Thank you, Kay. You have eloquently expressed the heart of a griever’s innermost vocabulary, when they are honest with themselves. Thankfully though, because Christ is a Healer and His compassions never fail, we need never sorrow hopelessly.

The day following our son’s passing, this was my own post on Facebook:

God blessed Sandy and me with the gift of a lifetime, our son Graham. We were blessed to have our baby boy (our only) for twenty-four fun-filled, amazing, tragic, adventurous, never-a-dull-moment, heart-wrenching, miraculous, painful, sweet, cuddly, hard, eye-opening, jaw-dropping, hand-clapping, sweet-as-pie, soft-as-silk, abrasive-as-sandpaper, thrilling, magical, wonderful years.

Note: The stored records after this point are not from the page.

Calculated properties

According to DFT (LDA), GeSiCSn (P3m1) has an electronic DOS in a window of about ±0.4 eV centered on the Fermi energy of 0.301 states/eV per atom.
At the DFT (PBEsol) level, trigonal GeSi2 (P-3m1, No. 164) (+2.4% uniaxial strain along [1-100]) shows a mean atomic volume of 21 Å3/atom.
According to r2SCAN+rVV10, orthorhombic ordered Zr0.25Ti0.75O2 (C222, No. 21) (+1% uniaxial strain along [010]) has a mean atomic volume of 12 Å3/atom.
According to DFT (PBE), tetragonal YNi4Si2 (P42/mnm, No. 136) has a formation energy of -0.7 eV per atom.
At the DFT (PBEsol) level, tetragonal ordered In0.125Al0.875N (P4/mmm, No. 123) shows a CBM effective mass of 0.47 m0.
According to DFT (PBE), monoclinic Ta2VMoP4 (Pm, No. 6) (-1% uniaxial strain along [010]) has an a-axis lattice constant of 5.805 angstrom, a b-axis length of 3.279 angstrom, a unit-cell edge length c of 6.362 angstrom, a ρ_calc of 8.674 g cm⁻³, a mean nearest-neighbour (NN) spacing of 2.450 angstrom and a shortest P–X distance (X in the first shell) of 2.415 angstrom.
According to DFT (PBE), tetragonal WFeCu2Sb2 (P4mm, No. 99) (+4.5% uniaxial strain along [110]) has a magnetization M of 0.0 μ_B/atom.
At the DFT (PBEsol) level, beta-silicon carbide shows an a-axis lattice constant of 4.356 angstrom, a ρ_calc of 3.222 g cm⁻³, a mean nearest-neighbour (NN) spacing of 1.886 angstrom, a shortest C–X distance (X in the first shell) of 1.886 angstrom and a maximum first-shell C–neighbour separation r_max of 1.886 angstrom. Experimentally, it has a = 4.358 Å (β) and a density of 3.2 g/cm³ (cubic, 298 K).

Yesterday, he went Home. He’s with Jesus. The war is over. The struggle has ended. Devil, you scoundrel, you wanted to destroy him but God promoted him. You can’t touch him anymore. Can’t. You lose. Gra-Gra is with God now. Praise Jesus, his chains are gone. Amazing, amazing grace.

Hallelujah. Selah.

Psalm 85:2

All THAT makes all THIS worth it.

Remind me to tell you about my recent dream. It’s bona-fide Graham.


13 thoughts on “8:59

  1. Please forgive me, if in my zeal to comfort you, I accomplished the opposite.


    • pasturescott says:

      Sweet friend, you could never have accomplished the opposite! Indeed you – of everyone – have been most sensitive in the face of your own heart rending ‘loss’.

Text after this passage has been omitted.